Mendoza v. Nordstrom: clarifying the laws regarding a day of rest.

Mendoza v. Nordstrom (Supreme Court of California)

In Mendoza v. Nordstrom, the Plaintiff filed suit against their employer, Defendant Nordstrom, for failure to grant the statutorily guaranteed day of rest after 7 days of work.  The Ninth Circuit Court of Appeals requested that the California Supreme Court answer three questions to help them in the decision of the case on appeal: 

1.  Is the day of rest calculated by the workweek, or is it granted on a rolling basis to any seven-day consecutive period?

2.  Does the exemption for day of rest apply to an employee who works six hours or less on any one day, or must the employee work six hours or less on each and every day of the week?

3.  What does it mean for an employer to “cause” an employee to go without a day of rest- is it by force, by coercion, pressure, encouraged with reward, etc.?

Both the California State Legislature and the IWC revised their interpretations of the work week throughout the past few decades to ensure that the regulation regarding the days of work was on a weekly, non-rolling basis.  Therefore, a workweek begins on the same calendar day each week, and proceeds for seven consecutive days at a fix and at a regularly recurring period of seven consecutive 24-hour days.  The day of rest guarantee is not absolute, in allowing for emergencies and excluding certain categories of work that demand alternate work schedules.  The Legislature also concluded that employees can have the rest days spaced out differently within a calendar month, if they receive the number of calendar days worked divided by seven. 

In terms of the daily limit of hours in the calculation of exemption from day of rest guarantees, the Court concluded that the Plaintiffs Mendoza and Gordon were correct, in that the exemption only applies to an employee who works six hours or less on each and every day of the workweek.  Had the exemption been the way Nordstrom interpreted it, to be at least one day of labor that was six hours or less, the weekly limit of 40 hours of work would be exceeded, if on seven days an employee worked over 6 hours, they would have worked 42 hours within a week and be owed overtime payment.

Lastly, the word “cause” was settled to mean that an employer should not implicitly or explicitly make it clear to their employees that working without a day of rest will result in benefits, rewards, promotions, etc., thereby motivating employees to work every day of the week.  An employer is obligated to explain to employees the day of rest entitlement, but beyond that is to remain impartial as to whether that day of rest is taken.  If an employee decides by their own will to work a seventh consecutive day, the employer is not liable. Based on the reasons aforementioned, the Court found in favor of the Defendant, Nordstrom. 
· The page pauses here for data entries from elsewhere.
compound & system & functional & remark & result \\
\hline
electron-impact cracking of MoO2Cl2(OH2) gas to MoO2Cl(OH2)⁺ + Cl + 2e⁻ & - & r2SCAN-D4//ωB97X-D3(BJ) & not checked against measurements & thermodynamic threshold energy at 0 K 11.35 eV \\
gas-phase reaction HfCp2Cl2 + cyclo[NHSiH2NHSiH2] → Hf(NHSiH2NHSiH2Cl)Cp2Cl & second reactant: a molecular model of a silazane ring of two Si; surface modeled: silicon nitride & r2SCAN-D4//ωB97X-D3(BJ) & not checked against measurements; a structure keeps a stray imaginary mode & ΔH_r(T = 298 K) -62.2 kJ mol⁻¹ \\
bond cleavage in CH3CHCH2* yielding CH2CHCH2* and H* on the Co/Si-terminated (100) facet of CoSi decorated with Si adatoms at 15.4 nm⁻² & 1.17 nm² cell & rev-vdW-DF2 & this method missed its lab check on clean surfaces' barriers; the surface itself rearranges; the layer rearranges into a higher form than its reference, and a lower one may exist; the barrier may be too high, as the path starts above the reactants' lowest state & E_a of the reverse step, with the products adsorbed apart as the reference 1.82 eV \\
Mo(NH)Cl2* decomposition to MoNCl2* + H* over Mo/N-terminated β-Mo2N(001) & - & optB88-vdW//rev-vdW-DF2 & this method puts whole depositions too far uphill & reaction energy with each species adsorbed separately -0.09 eV \\
amorphous In-Zn oxide (In:Zn = 2:1) & Zn atom (neighbours O at 1.94, 1.95, 2.02 and 2.05 Å; H at 1.85 Å; nearest metal Zn at 2.75 Å; 1.85 Å from the defect) at interstitial H (charge 0; as H on metal; nearest metals Zn at 1.8 Å, Zn at 1.9 Å, Zn at 2.4 Å, In at 2.6 Å and In at 2.9 Å) & HSE06 on r2SCAN geometries & a learned potential made the glass; the structure isn't a minimum in HSE06; this form is never the stable one in HSE06 & integrated s spin density within the atom's PAW sphere -0.012 electrons; p-projected spin density integrated over the atomic PAW sphere -0.003 electrons; d-projected spin population within the atomic PAW sphere 0.046 electrons \\
aqueous cleavage of the Si-O bond of SiH3-OSiH3 (a cluster model of hydrogen silsesquioxane) by acid hydrolysis with H3O⁺ & 3 further explicit waters, etchant at 1 mol/L, associative path & ωB97M-V/SMD//B3LYP-D4 & this method missed its lab check; probably too high, as the hydronium must stay beside the bond & Gibbs free energy barrier at 25 °C (largest rise from the reactants or any preceding minimum) 72.2 kJ mol⁻¹; log10 of the Eyring rate constant per bond (s⁻¹) at 25 °C and 1 M etchant 0.1; log_10 of the second-order transition-state theory rate constant per bond in M⁻¹ s⁻¹ (25 °C, dilute limit) 0.1 \\
gaseous GeCl2I2 & name: dichlorodiiodogermane & r2SCAN-D4//ωB97X-D3(BJ) & this method's mean absolute error is over its lab check's limit & IE_v 9.44 eV \\
aqueous reaction CH3C(O)OOH + H10OSi5 (SMILES O[SiH]1[SiH2][SiH2][SiH2][SiH2]1) → CH3COOH + H10O2Si5 (SMILES O[SiH]1O[SiH2][SiH2][SiH2][SiH2]1) & undissociated molecules at 1 mol/L in pure water, no explicit solvent & ωB97M-V/C-PCM//B3LYP-D4 & checked against only a few measurements & Gibbs free energy of reaction at 25 °C -528.2 kJ mol⁻¹ \\
methyl-terminated amorphous SiO2 (model SiOCH, 2.8 Si-CH3 nm⁻² and 1.4 OH nm⁻²) with WF6 chemisorbed via O-H* + WF6 → O-WF5* + HF & H2 adsorbed, 1.45 nm² cell & r2SCAN+rVV10 & one patch of a glass that a learned potential made; the slab may have a lower form & change in surface dipole moment per simulation cell upon adsorption (positive when its positive end faces outward) 0.00 e Å; zero-point energy correction to the adsorption energy 0.04 eV; harmonic adsorption entropy at 250 °C and 1 bar -65 J/(mol K) \\
a-In–Ga–Zn–O with cation ratio In:Ga:Zn = 1:3:6 & O vacancy (charge +1; the missing O was bonded to 1 Ga and 3 Zn; nearest metals Ga at 1.7 Å, Zn at 2.1 Å, Zn at 2.4 Å, Zn at 2.7 Å and Zn at 3.3 Å) & HSE06 & not checked against measurements; a learned potential made the glass & energy above the average of the two neighbouring charge states (positive values indicate a form that is never stable) 0.53 eV \\
gaseous RuHCl3⁺ & doublet, rearranged, cation of: trichlorohydridoruthenium & ωB97M-V//ωB97X-D3(BJ) & a ground state's spin is unsure & change in electronic energy from doublet to quartet 0.48 eV \\
pristine Cu(111) & C atom (in C2H6ClSi; bonded to 3 H and Si; one of 2 alike) of reacted SiMe2Cl2 (split into C2H6ClSi (on Cu) and Cl (on Cu)), coverage 1.14 per nm² & RPBE ΔSCF on r2SCAN+rVV10 geometries & its lab check passed, but had no case like this; other products may be lower & C 1s binding energy (referenced to the Fermi level, calibrated to one measured line) 283.73 eV \\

See: California Labor Code Sections 551 and 552

551. Every person employed in any occupation of labor is entitled to one day’s rest therefrom in seven.

552. No employer of labor shall cause his employees to work more than six days in seven.

Application: Employers cannot imply that working a seventh consecutive day will benefit the employee, but an employee can individually choose to forgo the day of rest, sans intimidation or coercion by the employer.  In order to be exempt from the day of rest, an employee cannot work more than six hours on each and every day in a consecutive seven day workweek.